I came across these images while organizing the complete slides of the late sculptor Michael Price for his wife, Susan Davis Price. Price was a figurative sculptor who was influenced by Marino Marini and Giacomo Manzu and whose work was often inspired by scripture. He worked in clay, and like every sculptor written about on this blog, he knew how to cast his original clay pieces into plaster and bronze, and he did it himself (in a foundry he built by hand), often with the help of the students he taught at Hamline University in Saint Paul, Minnesota, where he lived.

Shot in October and November of 1971 with beautiful Ektachrome slide film, these images show Price in nearly every stage of the 6,500-year-old process known as lost wax investment casting. Inevitably, they also show Mike's characteristic good humor and sweet personality.

Click on photos to enlarge.

Early in the process, Price melts the wax, applies it to the inside of a rubber mold, and inserts pins into the cast wax head.

Here, Price encases the wax in an investment mold, made of plaster, silica and sand, and wraps it tightly with chicken wire.

At this point, the investment mold is placed in a kiln for several days and heated ("burnt out"). This stage melts the wax and burns out the carbon, creating a void that will filled by the molten bronze.

The bronze, heated to 2,100 degrees Fahrenheit, is poured into the investment mold.

When the bronze has cooled and has been broken out of its investment mold, we see Price chasing, welding, and grinding to prepare the piece for its final state. 

Lastly, Price applies a chemically-induced color, called a patina, to the near-finished bronze.

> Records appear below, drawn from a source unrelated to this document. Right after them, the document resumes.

Relaxed structures: Pb2SSe

Hydrostatic pressure was applied to Pb2SSe. The atoms and the lattice relaxed at each pressure.

Pb2SSe (I41/amd), relaxed in AM05 (VASP):
{"group": "I4_1/amd", "origin": 2, "cell": {"a": 6.017, "c": 12.027}, "sites": [["Pb", "8e", 0, 0.25, 0.119], ["S", "4a", 0, 0.25, 0.875], ["Se", "4b", 0, 0.25, 0.375]]}

Pb2SSe (I41/amd), relaxed in r2SCAN-L (VASP):
{"group": "I4_1/amd", "origin": 2, "cell": {"a": 6.092, "c": 12.173}, "sites": [["Pb", "8e", 0, 0.25, 0.1186], ["S", "4a", 0, 0.25, 0.875], ["Se", "4b", 0, 0.25, 0.375]]}

Pb2SSe (I41/amd), relaxed in LDA (SIESTA):
{"group": "I4_1/amd", "origin": 2, "cell": {"a": 5.977, "c": 11.949}, "sites": [["Pb", "8e", 0, 0.25, 0.1189], ["S", "4a", 0, 0.25, 0.875], ["Se", "4b", 0, 0.25, 0.375]]}

Pb2SSe (I41/amd), at 1 GPa, relaxed in HSE06 (our DFT code):
{"group": "I4_1/amd", "origin": 2, "cell": {"a": 6.039, "c": 12.066}, "sites": [["Pb", "8e", 0, 0.25, 0.119], ["S", "4a", 0, 0.25, 0.875], ["Se", "4b", 0, 0.25, 0.375]]}

Pb2SSe (I41/amd), at 1 GPa, relaxed in PBEsol (our DFT code):
{"group": "I4_1/amd", "origin": 2, "cell": {"a": 5.973, "c": 11.94}, "sites": [["Pb", "8e", 0, 0.25, 0.1191], ["S", "4a", 0, 0.25, 0.875], ["Se", "4b", 0, 0.25, 0.375]]}

Pb2SSe (I41/amd), at 1 GPa, relaxed in r2SCAN (our DFT code):
{"group": "I4_1/amd", "origin": 2, "cell": {"a": 6.045, "c": 12.081}, "sites": [["Pb", "8e", 0, 0.25, 0.119], ["S", "4a", 0, 0.25, 0.875], ["Se", "4b", 0, 0.25, 0.375]]}

Pb2SSe (I41/amd), at 1 GPa, relaxed in r2SCAN+rVV10 (our DFT code):
{"group": "I4_1/amd", "origin": 2, "cell": {"a": 6.013, "c": 12.016}, "sites": [["Pb", "8e", 0, 0.25, 0.1192], ["S", "4a", 0, 0.25, 0.875], ["Se", "4b", 0, 0.25, 0.375]]}

Pb2SSe (I41/amd), at 1 GPa, relaxed in r2SCAN-L (VASP):
{"group": "I4_1/amd", "origin": 2, "cell": {"a": 6.055, "c": 12.1}, "sites": [["Pb", "8e", 0, 0.25, 0.1187], ["S", "4a", 0, 0.25, 0.875], ["Se", "4b", 0, 0.25, 0.375]]}

Pb2SSe (I41/amd), at 1 GPa, relaxed in LDA (SIESTA):
{"group": "I4_1/amd", "origin": 2, "cell": {"a": 5.946, "c": 11.887}, "sites": [["Pb", "8e", 0, 0.25, 0.1189], ["S", "4a", 0, 0.25, 0.875], ["Se", "4b", 0, 0.25, 0.375]]}

Pb2SSe (I41/amd), at 2 GPa, relaxed in HSE06 (our DFT code):
{"group": "I4_1/amd", "origin": 2, "cell": {"a": 6.006, "c": 12.0}, "sites": [["Pb", "8e", 0, 0.25, 0.1191], ["S", "4a", 0, 0.25, 0.875], ["Se", "4b", 0, 0.25, 0.375]]}

Pb2SSe (I41/amd), at 2 GPa, relaxed in PBEsol (our DFT code):
{"group": "I4_1/amd", "origin": 2, "cell": {"a": 5.941, "c": 11.876}, "sites": [["Pb", "8e", 0, 0.25, 0.1192], ["S", "4a", 0, 0.25, 0.875], ["Se", "4b", 0, 0.25, 0.375]]}

Pb2SSe (I41/amd), at 2 GPa, relaxed in r2SCAN+rVV10 (our DFT code):
{"group": "I4_1/amd", "origin": 2, "cell": {"a": 5.981, "c": 11.953}, "sites": [["Pb", "8e", 0, 0.25, 0.1192], ["S", "4a", 0, 0.25, 0.875], ["Se", "4b", 0, 0.25, 0.375]]}

Pb2SSe (I41/amd), at 2 GPa, relaxed in r2SCAN-L (VASP):
{"group": "I4_1/amd", "origin": 2, "cell": {"a": 6.022, "c": 12.032}, "sites": [["Pb", "8e", 0, 0.25, 0.1188], ["S", "4a", 0, 0.25, 0.875], ["Se", "4b", 0, 0.25, 0.375]]}

Pb2SSe (I41/amd), at 2 GPa, relaxed in LDA (SIESTA):
{"group": "I4_1/amd", "origin": 2, "cell": {"a": 5.917, "c": 11.829}, "sites": [["Pb", "8e", 0, 0.25, 0.119], ["S", "4a", 0, 0.25, 0.875], ["Se", "4b", 0, 0.25, 0.375]]}

Pb2SSe (I41/amd), at 3 GPa, relaxed in HSE06 (our DFT code):
{"group": "I4_1/amd", "origin": 2, "cell": {"a": 5.974, "c": 11.938}, "sites": [["Pb", "8e", 0, 0.25, 0.1191], ["S", "4a", 0, 0.25, 0.875], ["Se", "4b", 0, 0.25, 0.375]]}

Pb2SSe (I41/amd), at 3 GPa, relaxed in PBEsol (our DFT code):
{"group": "I4_1/amd", "origin": 2, "cell": {"a": 5.912, "c": 11.819}, "sites": [["Pb", "8e", 0, 0.25, 0.1193], ["S", "4a", 0, 0.25, 0.875], ["Se", "4b", 0, 0.25, 0.375]]}

Pb2SSe (I41/amd), at 3 GPa, relaxed in r2SCAN (our DFT code):
{"group": "I4_1/amd", "origin": 2, "cell": {"a": 5.981, "c": 11.953}, "sites": [["Pb", "8e", 0, 0.25, 0.1192], ["S", "4a", 0, 0.25, 0.875], ["Se", "4b", 0, 0.25, 0.375]]}

Pb2SSe (I41/amd), at 3 GPa, relaxed in AM05 (VASP):
{"group": "I4_1/amd", "origin": 2, "cell": {"a": 5.921, "c": 11.836}, "sites": [["Pb", "8e", 0, 0.25, 0.1193], ["S", "4a", 0, 0.25, 0.875], ["Se", "4b", 0, 0.25, 0.375]]}

Pb2SSe (I41/amd), at 3 GPa, relaxed in r2SCAN+rVV10 (our DFT code):
{"group": "I4_1/amd", "origin": 2, "cell": {"a": 5.952, "c": 11.895}, "sites": [["Pb", "8e", 0, 0.25, 0.1193], ["S", "4a", 0, 0.25, 0.875], ["Se", "4b", 0, 0.25, 0.375]]}

Pb2SSe (I41/amd), at 3 GPa, relaxed in r2SCAN-L (VASP):
{"group": "I4_1/amd", "origin": 2, "cell": {"a": 5.99, "c": 11.97}, "sites": [["Pb", "8e", 0, 0.25, 0.1189], ["S", "4a", 0, 0.25, 0.875], ["Se", "4b", 0, 0.25, 0.375]]}

Pb2SSe (I41/amd), at 3 GPa, relaxed in LDA (SIESTA):
{"group": "I4_1/amd", "origin": 2, "cell": {"a": 5.89, "c": 11.775}, "sites": [["Pb", "8e", 0, 0.25, 0.1191], ["S", "4a", 0, 0.25, 0.875], ["Se", "4b", 0, 0.25, 0.375]]}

See more images from this collection on our Flickr page

Learn more about lost wax investment casting here

Thanks to Susan Davis Price for the use of these images. 

1 comment:

  1. I once carried lots of Michael Price’s bronzes from a second floor uptown gallery on Madison Avenue into a rented van where we were transporting them to a show at Haverford College. It was me, Jeff Nagle, and Chris Cairns, but Jeff and I were doing all the carrying. Life-sized bronzes are heavy and despite their padded wrapping, sharp. The memorable thing about that day had to do with their sharpness.

    At some point, I decided that I should get my gloves that I’d left in my backpack in the van. I slipped out to the van, and as I opened my backpack on the front seat I felt the presence of someone behind me. I looked across the van and saw another figure staring through the driver’s window at me. I don’t remember if words were exchanged, but I had the sense that I should remove my hands from my backpack slowly, which I did extracting my gloves. There was a relaxing and the presence behind me backed off, but the one at the other side of the cab continued to watch me carefully. I saw that he was wearing an ear-piece with a coiled cord tucked into his collar. As I got out of the van I saw that there were four or five other big guys with ear-pieces on the street watching me carefully. I looked into the first floor antiquities gallery across from me and saw a large man with an eye-patch shaking hands. Moshe Dayan! In the blink of an eye a car materialized and he was out the door, and they all swept away.

    I think about this whenever I see the life-sized Michael Price figure that stands in front of a fire station in Allentown near Muhlenberg College.